> [Aim of the exercise]: Please find the lines in the following records that hold "ordered", and copy them.
━━━━━ Data to examine
Cd7Sn (Fm-3m)

This crystal was modelled from Ag7Sn (Fm-3m) by replacing Ag by Cd.

We optimised the atoms and lattice with plane-wave r2SCAN, keeping the symmetry. For comparison we relaxed it with the hybrid HSE06, PBEsol and the machine-learned potential MACE-MPA-0.

Computing times, on virtual CPUs of a shared AMD EPYC server
Method | k-points | One run
r2SCAN | 9×9×9 | 53 s on 1 CPU
PBEsol | 9×9×9 | 38 s on 1 CPU
r2SCAN+SOC | 9×9×9 | 76 s on 2 CPUs
HSE06 | 7×7×7 | 30 s on 12 CPUs
HSE12 | 7×7×7 | 48 s on 12 CPUs
MACE-MPA-0 | n/a | under 1 s on 1 CPU
One run is the wall time to compute the 8-atom cell from scratch, at fixed geometry with those k-points, plus any analysis of its bands, orbitals and charges, which differs between methods.

HSE06 tends to make a metal's bands too wide and its moments too large, so a GGA is often nearer to measurement. The density of states is a broadened average over interpolated bands, and can be 20% or more from the value at the Fermi level itself.

The crystal is cubic (Fm-3m). Its primitive cell in extended XYZ format, in Å:
8
Lattice="-3.1693 1.8298 5.1755 0 -3.6596 5.1755 3.1693 1.8298 5.1755" pbc="T T T"
Cd 0 0 0
Cd -1.585 0.915 2.588
Cd 0 1.83 5.175
Cd 1.585 -0.915 5.175
Cd 0 -1.83 2.588
Cd -1.585 -0.915 5.175
Cd 1.585 0.915 2.588
Sn 0 0 7.763

Formation energy (eV/atom): r2SCAN gives 0.063, HSE06 gives 0.031, PBEsol gives 0.033, MACE-MPA-0 gives 0.028
Volume per atom (Å³): r2SCAN gives 22.51, HSE06 gives 23.13, PBEsol gives 21.77, MACE-MPA-0 gives 23.65
Bulk modulus (GPa): PBEsol gives 57
Density of states at E_F (states/eV per atom): r2SCAN gives 0.34, HSE06 gives 0.29, PBEsol gives 0.35
Highest phonon at Γ (cm⁻¹): r2SCAN gives 130, HSE06 gives 125, PBEsol gives 135, MACE-MPA-0 gives 118

It has no band gap in r2SCAN, and the states at the Fermi level are mainly Cd p, Cd s and Sn p. It has none in HSE06 or HSE12 either.

At 0 K, r2SCAN finds no imaginary vibration at the zone centre, though HSE06 finds almost no stiffness against one strain. In r2SCAN it is unstable against its elements.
Monoclinic La2Pd3PtAgGa3 from first principles

La2Pd3PtAgGa3 was modelled from La2Pd4AgGa3 (P-4m2) by replacing 25% of the Pd by Pt in an ordered pattern.

Method
Structure relaxed by PBEsol in our DFT code. Also run on that structure: the hybrid HSE06 (our DFT code). Relaxed separately: the machine-learned potential PET-OMat-S.

Computing times, on virtual CPUs of a shared AMD EPYC server
Method | k-points | One run
PBEsol (our DFT code) | 5×5×5 | 2.4 min on 2 CPUs
r2SCAN (VASP) | 5×5×5 | not given
mBEEF (VASP) | 5×5×5 | not given
HSE06 (our DFT code) | 5×5×5 | 2.6 min on 16 CPUs
PET-OMat-S | n/a | under 1 s on 1 CPU
One run is the wall time to compute the 20-atom cell from scratch, at fixed geometry with those k-points, plus any analysis of its bands, orbitals and charges, which differs between methods.

HSE06 tends to make a metal's bands too wide and its moments too large, so a GGA is often nearer to measurement. The density of states is a broadened average over interpolated bands, and can be 20% or more from the value at the Fermi level itself.

Structure
Monoclinic, Cm (No. 8), with a = 8.179 Å, b = 8.262 Å, c = 12.105 Å, β = 109.7°
Ga 2a (0.249, 0, 0.5010), 2a (0.751, 0, 0.5004), 4b (0.437, 0.250, 0.8732), 2a (0.313, 0, 0.1261), 2a (0.813, 0, 0.1264)
Pd 2a (0.000, 0, 0.9991), 4b (0.251, 0.250, 0.0009), 4b (0.327, 0.251, 0.6538), 2a (0.422, 0, 0.3452)
Pt 2a (0.499, 0, 0.9986), 2a (0.923, 0, 0.3457)
Ag 4b (1/2, 0.246, 0.4999)
La 4b (0.128, 0.250, 0.2553), 2a (0.622, 0, 0.7459), 2a (0.124, 0, 0.7456)

Properties
Property | Method and value
Formation energy (eV/atom) | PBEsol gives −0.760, PET-OMat-S gives −0.773
Volume per atom (Å³) | PBEsol gives 19.25, PET-OMat-S gives 20.24
Bulk modulus (GPa) | PET-OMat-S gives 89
Density of states within 0.4 eV of E_F (states/eV per atom) | PBEsol gives 0.58, HSE06 gives 0.46

It has no band gap in PBEsol. It has none in HSE06 either.

Stability
At 0 K, PET-OMat-S finds no imaginary vibration in a supercell of 80 atoms.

Computed properties of MgCd4ZnO6 (Cm)

This crystal was derived from Mg5ZnO6 (C2/m; itself made from MgO by substitution) by replacing 80% of the Mg by Cd in an ordered pattern.

How was it computed?
Structure relaxed by PBE in the program GPAW. Also run on that structure: r2SCAN+D3(BJ) (VASP). Relaxed separately: the machine-learned potential MACE-MPA-0.

Computing times, on virtual CPUs of a shared server
Method | k-points | One run
PBE (GPAW) | 9×5×9 | 5.7 min on 8 CPUs
r2SCAN+D3(BJ) (VASP) | 9×5×9 | not given
MACE-MPA-0 | n/a | under 1 s on 1 CPU
One run is the wall time to compute the 12-atom cell from scratch, at fixed geometry with those k-points, plus any analysis of its bands, orbitals and charges, which differs between methods.

Where are the atoms?
Monoclinic, Cm (No. 8), with a = 14.242 Å, b = 3.254 Å, c = 6.567 Å, β = 103.7°
O 2a (0.9920, 0, 0.763), 2a (0.9990, 0, 0.230), 2a (0.3350, 0, 0.441), 2a (0.3405, 0, 0.900), 2a (0.6593, 0, 0.078), 2a (0.6758, 0, 0.591)
Cd 2a (0.1667, 0, 0.333), 2a (0.1652, 0, 0.833), 2a (0.5006, 0, 0.501), 2a (0.8335, 0, 0.164)
Mg 2a (0.8365, 0, 0.673)
Zn 2a (0.4958, 0, 0.992)

Mg has 6 O at 2.15 to 2.23 Å; Zn has 6 O at 2.15 to 2.26 Å; Cd has 6 O at 2.29 to 2.44 Å.

What does the calculation predict?
Property | PBE | MACE-MPA-0 | r2SCAN+D3(BJ)
Band gap (eV) | 0.00 | n/a | 0.47
Formation energy (eV/atom) | −1.280 | −1.435 | n/a
Volume per atom (Å³) | 12.32 | 12.38 | n/a
Bulk modulus (GPa) | n/a | 132 | n/a

It has no band gap in PBE.

What is known of its stability?
At 0 K, MACE-MPA-0 finds no imaginary vibration in a supercell of 24 atoms. Its PBE energy of mixing from Mg5ZnO6 and Cd5ZnO6 in the C2/m structure is +26 meV/atom.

Crystal record: Ta2Rh3 (I4/mmm)

Ta2Rh3 was built from V2Rh3 (Immm) by replacing V by Hf, then replacing Hf by Ta.

VASP relaxed the cell in PBEsol, with PBE PAW potentials (Rh_pv, Ta_pv), a 500 eV cutoff, Gaussian smearing of 0.1 eV. That geometry also served for r2SCAN (GPAW). A copy was also relaxed with the machine-learned potential PET-OMat-S.

Computing times, on virtual CPUs of a shared Intel Xeon server
Method | k-points | One run
PBEsol (VASP) | 10×10×10 | not given
TM (VASP) | 10×10×10 | not given
r2SCAN (GPAW) | 10×10×10 | 13 min on 4 CPUs
RPA@r2SCAN (VASP) | n/a | not given
PET-OMat-S | n/a | under 1 s on 1 CPU
One run is the wall time to compute the 5-atom cell from scratch, at fixed geometry with those k-points, plus any analysis of its bands, orbitals and charges, which differs between methods. The RPA's time for a cell covers about twenty starts of its program, on the primitive cell and several k-meshes, which count as one run.

A machine-learned potential finds that this structure, once disturbed, distorts and gains at least 23 meV per atom. The density of states is a broadened average over interpolated bands, and can be 20% or more from the value at the Fermi level itself.

The crystal is tetragonal (I4/mmm). Its primitive cell in POSCAR format:
Ta2Rh3
1.0
-3.2822 0 0
0 3.2822 0
1.6411 -1.6411 -7.1479
Ta Rh
2 3
Direct
0.6102 0.6102 0.2204
0.3898 0.3898 0.7796
0 0 0
0.8061 0.8061 0.6122
0.1939 0.1939 0.3878

Property | PBEsol | PET-OMat-S | r2SCAN
Formation energy (eV/atom) | −0.452 | −0.478 | n/a
Volume per atom (Å³) | 15.40 | 15.97 | n/a
Density of states at E_F (states/eV per atom) | 0.65 | n/a | 0.59

It has no band gap in PBEsol, and the states at the Fermi level are mainly Rh d and Ta d.

At 0 K, PET-OMat-S finds it unstable against strain. The RPA's numerical error is about 5 meV per atom in a crystal with a clear gap and 15 in one without, or at times three times that, so it doesn't resolve smaller differences. In RPA@r2SCAN (VASP), at the PBEsol geometry and so with some strain energy, this crystal's formation energy from the elements is −0.479 eV/atom.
━━━━━━━━━━
> [Solution to this task]:
La2Pd3PtAgGa3 was modelled from La2Pd4AgGa3 (P-4m2) by replacing 25% of the Pd by Pt in an ordered pattern.
This crystal was derived from Mg5ZnO6 (C2/m; itself made from MgO by substitution) by replacing 80% of the Mg by Cd in an ordered pattern.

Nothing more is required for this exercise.